Task statement
List every column defined in the CREATE TABLE statement of the MySQL post below, giving the name of each one together with its data type and length as they appear in the statement.

Passage shown
——————

Looking for a fast solution to querying?

Look no further. My personal favourite RDBMS (Relational Database Management System) is MySQL. Notoriously faster (and simpler) than its cousin the Object-Relational Database Management System PostgreSQL, MySQL is practically written in plain english and as a result, is the easiest for a newbie to learn (in my opinion). That is why I’m going to walk you through how to create a small database from scratch in MySQL, followed by some sample queries.

Don’t worry, we won’t go too complex for the first SQL post. I will throw one or two small subqueries at you, but no Common Table Expressions (a type of subquery that comes before the main query and makes subqueries much faster and more efficient to process) until the next SQL post. Of course, before you can query a database you have to create it. Assuming you’ve got your IDE of choice open, the first command you need is self-explanatory “CREATE TABLE”.

Let’s say we wanted to create a basic database for my University’s courses and students. First, we’ll create a table with all the courses offered by the University. Within that table we want a coloumn for the course number, the title of the course, and the department administering it:

CREATE TABLE IF NOT EXISTS `Course` (
  `CNum` int(6) unsigned NOT NULL,
  `Title` varchar(20) NOT NULL,
  `Dept` varchar(10) NOT NULL,
  PRIMARY KEY (`CNum`)
);

Ta-Da! Your first ever table has been created. Or at least, we’ve told SQL to create the coloumns which will soon form our database. “CNum” (the course number) has been indicated to be an integer, and the “Department” and “Title” coloumns are both strings of length n. If you’ve noticed, we also have a The primary key of a relation is a candidate key designated as the main key of the relation, essentially a coloumn with unique values that can be related to another table. This is something we can refer to more in our PostgreSQL analysis.

——————

Extracted material
Within DFT (PBE), the (100) surface of MgZnO2 (Pmn21) (6.5 Å film) (remark: doubtful: it includes the strain energy of another functional's geometry) is found to have a γ_surf of 1.31 J/m2.
As measured, OsSi (P213) has a = 4.727 Å (experimental value quoted from Göransson et al.) and a density of 13.71 g/cm³ (FeSi type). Within DFT (PBEsol), FeSi-type osmium monosilicide is found to have an a of 4.743 Å, a ρ of 13.59 g cm⁻³, a mean nearest-neighbour distance of 2.376 Å and a minimum atomic pair distance r_min of 2.376 Å.
Measurements on BiBr3 (P21/c) find a formation enthalpy of -0.7154 eV/atom (298 K). monoclinic bismuth bromide (C2/m) was studied in MS2 (remark: doubtful: it includes the strain energy of another functional's geometry), where its E_f equals -0.83 eV atom⁻¹.
Within DFT (PBEsol), a neutral W-site vacancy (V_W) in rhombohedral Li2SnWO6 (R3) (40-atom cell) is found to have a maximum spin magnetic moment on a single atom of 0.692 μ_B.
rhombohedral CuZn (R-3m) was studied in r2SCAN meta-GGA, where its D(E) averaged from about 0.4 eV below to about 0.4 eV above E_F equals 0.264 states/eV per atom.
Within DFT (PBEsol), orthorhombic NaLiAl2Se4(110) (C2221) (13.2 Å film) is found to have an E_vac − E_VBM of 5.50 eV.
A neutral Ge vacancy (site 7 of 7) in Ge7C (P3m1) (32-atom cell) was studied in revTPSS (remark: doubtful), where its D(E) averaged from about 0.4 eV below to about 0.4 eV above E_F equals 0.220 states/eV per atom.
Within r2SCAN meta-GGA, tetragonal Zr2Rh(101) (I4/mcm) (10.5 Å film) is found to have a D(E) averaged from about 0.2 eV below to about 0.2 eV above E_F of 1.205 states/eV per atom.
Within PBE+D3(BJ), a sheet of HfPt2SSe5 (Cm) (1 layer) (remark: doubtful) is found to have an E_vac − E_CBM of 4.70 eV.
Within MACE-MPA-0+D3(BJ) (machine-learned potential), tetragonal Hf2SnSiO8 (I-4m2) is found to have an arithmetic mean of the Voigt and Reuss shear moduli of 57.81 GPa, a modulus of elasticity (Hill average) of 158.6 GPa, a highest Γ-point phonon frequency of the simulation cell of 933.7 cm-1, a Voigt-Reuss-Hill Poisson ratio ν_VRH of 0.372, an aggregate compressional wave velocity V_P of 6.261 km/s and a polycrystalline transverse sound velocity of 2.829 km/s.
triclinic Si3GeN4O2 (P1) was studied in DFT-LDA, where its highest Γ-point phonon frequency of the simulation cell equals 1070 cm-1 and its formation energy referenced to the Cmc21 phases of Si2N2O and Ge2N2O equals 1.326 meV atom⁻¹.
In experiments on Mn3Ge (P63/mmc), the ordered moment is 2 μB (hexagonal, for Mn, neutron diffraction). Mn3Ge (P63/mmc) was studied in DFT-LDA, where its D(E) averaged from about 0.4 eV below to about 0.4 eV above E_F equals 1.289 states/eV per atom, its spin polarization near the Fermi level equals 40.25 % and its maximum spin magnetic moment on a single atom equals 1.284 μ_B.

——————

Answer for the task
- CNum: int(6)
- Title: varchar(20)
- Dept: varchar(10)